### ABOUT THIS EXERCISE
Beginning with the line that contains "GeBi2Te4 & R-3m", copy each remaining line of the data below exactly.
━━━━━━━━━━━━━━━━━━━━
First-principles data

compound & symmetry & case & method & remark & result & observed \\
\hline
trigonal MnZn5O6 & P3m1, trigonal & - & HSEsol & - & largest atomic spin magnetic moment 4.505 μB & - \\
TiW3C2N2 & P3m1 & B substituting for C (next to 6 W), 1 in 8 & GGA-PBEsol & - & length of lattice vector a 2.888 Å; length of lattice vector c 11.24 Å; ⟨d_NN⟩ (dopant site, 6-fold coordination) 2.194 Å; change in average atomic volume 0.402 % & - \\
rhombohedral NiFeSb & R3m, rhombohedral & gold atom occupying a nickel lattice site, 1 in 8 & r2SCAN+rVV10 & doubtful & total spin magnetic moment of the cell 0.082 μB; largest atomic spin magnetic moment 3.311 μB & - \\
hexagonal Li2AgP & P6_3/mmc, hexagonal & - & GGA-PBEsol & - & V/N 15.1 Å3/atom & - \\
ZrO2 & P42/nmc & - & HSE & - & computed lowest direct band-gap energy E_dir 5.814 eV & ZrO2 (tetragonal, P42/nmc): smallest direct gap 5.87 eV (film, nanostructure, 5 nm layers in Al2O3 nanolaminate, Al2O3 absorption subtracted, optical transmission and reflection) \\
face-centered cubic Pd & - & (110) surface, 9.7 Å film & MEAM (force field) & - & surface formation energy 1.73 J/m^2 & Pd (fcc, Fm-3m): mean surface energy 2.1 J/m² \\
Ge3Si & Pmn21 & In substituting for Si, 1 in 8 & GGA-PBE & doubtful: it includes the strain energy of another functional's geometry & substitutional energy 0.70 eV & - \\
trigonal Ga3P2As & P3m1, trigonal & (11-20) surface, 5.8 Å film & LDA & doubtful: it includes the strain energy of another functional's geometry & surface formation energy 0.99 J/m^2 & - \\
rhombohedral VTaC2 & R-3m, rhombohedral & (11-20) surface, 9.2 Å film & GGA-PBE & - & D(E) averaged from about 0.2 eV below to about 0.2 eV above E_F 0.472 states/eV per atom & - \\
zinc-blende InSb & F-43m & (110) surface, 9.4 Å film & GGA-PBE & - & computed E_gap 0.71 eV & bulk InSb (zincblende, F-43m): band gap 0.17 eV (300 K) \\
trigonal SnO2 & P3_221, trigonal & (0001) surface, 10.4 Å film & HSE & - & computed lowest direct band-gap energy E_dir 3.390 eV & bulk SnO2 (P42/mnm): band gap 3.5 eV (approximate) \\
KNaH2 & - & (110) film, about 10 Å thick ({100} on the underlying cubic axes) & HSE06@PBE & - & computed E_gap 3.80 eV & - \\
orthorhombic MnCoSi & Pnma, orthorhombic & - & GGA-PBEsol & - & D(E) averaged from about 0.4 eV below to about 0.4 eV above E_F 0.837 states/eV per atom; spin polarization around the Fermi energy -5.65 %; largest atomic spin magnetic moment 2.402 μB & ordered moment 2.6 μB (TiNiSi type, for Mn) \\
GeBi2Te4 & R-3m & - & HSE & - & computed E_gap 0.87 eV & band gap 0.18 eV \\
Cs2AgTaS4 & Fddd & - & r2SCAN+rVV10 & - & computed E_gap 2.80 eV & - \\
skutterudite CoP3 & - & - & GGA-PBE & - & length of lattice vector a 7.718 Å & a = 7.707 Å (skutterudite, 298 K) \\
trigonal ordered In0.5Ga0.5S & P-3m1, trigonal & isolated sheet, 1 layer & rev-vdW-DF2 & doubtful & ionization potential (IP) 6.72 eV & - \\
SnSi2O6 & C2 & Sb substituting for Sn, 1 in 4 & GGA-PBEsol & doubtful & substitutional energy 1.60 eV & - \\
CuPt-ordered Ga0.5Al0.5As & - & (11-20) surface, 6.0 Å film & LDA & - & ionization potential (IP) 5.33 eV & - \\
monoclinic Si2GeN4 & P2_1/m, monoclinic & sulfur atom occupying a nitrogen lattice site (site 2 of 4), 1 in 16 & r²SCAN & doubtful: it includes the strain energy of another functional's geometry & substitutional energy 4.95 eV & - \\
monoclinic Hf3W3C5 & Cm, monoclinic & neutral carbon vacancy (site 2 of 3), 33-atom cell & GGA-PBEsol & - & D(E) averaged from about 0.4 eV below to about 0.4 eV above E_F 0.347 states/eV per atom & - \\
Sn4TeS3Se4 & P3m1 & - & optB86b-vdW & - & direction-averaged hole mass m_h (harmonic mean) 0.632 m₀ & - \\
3R-MoSe2 & - & - & revTPSS & - & computed lowest direct band-gap energy E_dir 1.550 eV & MoSe2 (P63/mmc): smallest direct gap 1.47 eV (single crystal, optical absorption) \\
trigonal Mg3SSe2 & P3m1, trigonal & (11-20) surface, 8.3 Å film & LDA & - & ionization potential (IP) 6.40 eV & - \\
━━━━━━━━━━━━━━━━━━━━
### SOLUTION BELOW
GeBi2Te4 & R-3m & - & HSE & - & computed E_gap 0.87 eV & band gap 0.18 eV \\
Cs2AgTaS4 & Fddd & - & r2SCAN+rVV10 & - & computed E_gap 2.80 eV & - \\
skutterudite CoP3 & - & - & GGA-PBE & - & length of lattice vector a 7.718 Å & a = 7.707 Å (skutterudite, 298 K) \\
trigonal ordered In0.5Ga0.5S & P-3m1, trigonal & isolated sheet, 1 layer & rev-vdW-DF2 & doubtful & ionization potential (IP) 6.72 eV & - \\
SnSi2O6 & C2 & Sb substituting for Sn, 1 in 4 & GGA-PBEsol & doubtful & substitutional energy 1.60 eV & - \\
CuPt-ordered Ga0.5Al0.5As & - & (11-20) surface, 6.0 Å film & LDA & - & ionization potential (IP) 5.33 eV & - \\
monoclinic Si2GeN4 & P2_1/m, monoclinic & sulfur atom occupying a nitrogen lattice site (site 2 of 4), 1 in 16 & r²SCAN & doubtful: it includes the strain energy of another functional's geometry & substitutional energy 4.95 eV & - \\
monoclinic Hf3W3C5 & Cm, monoclinic & neutral carbon vacancy (site 2 of 3), 33-atom cell & GGA-PBEsol & - & D(E) averaged from about 0.4 eV below to about 0.4 eV above E_F 0.347 states/eV per atom & - \\
Sn4TeS3Se4 & P3m1 & - & optB86b-vdW & - & direction-averaged hole mass m_h (harmonic mean) 0.632 m₀ & - \\
3R-MoSe2 & - & - & revTPSS & - & computed lowest direct band-gap energy E_dir 1.550 eV & MoSe2 (P63/mmc): smallest direct gap 1.47 eV (single crystal, optical absorption) \\
trigonal Mg3SSe2 & P3m1, trigonal & (11-20) surface, 8.3 Å film & LDA & - & ionization potential (IP) 6.40 eV & - \\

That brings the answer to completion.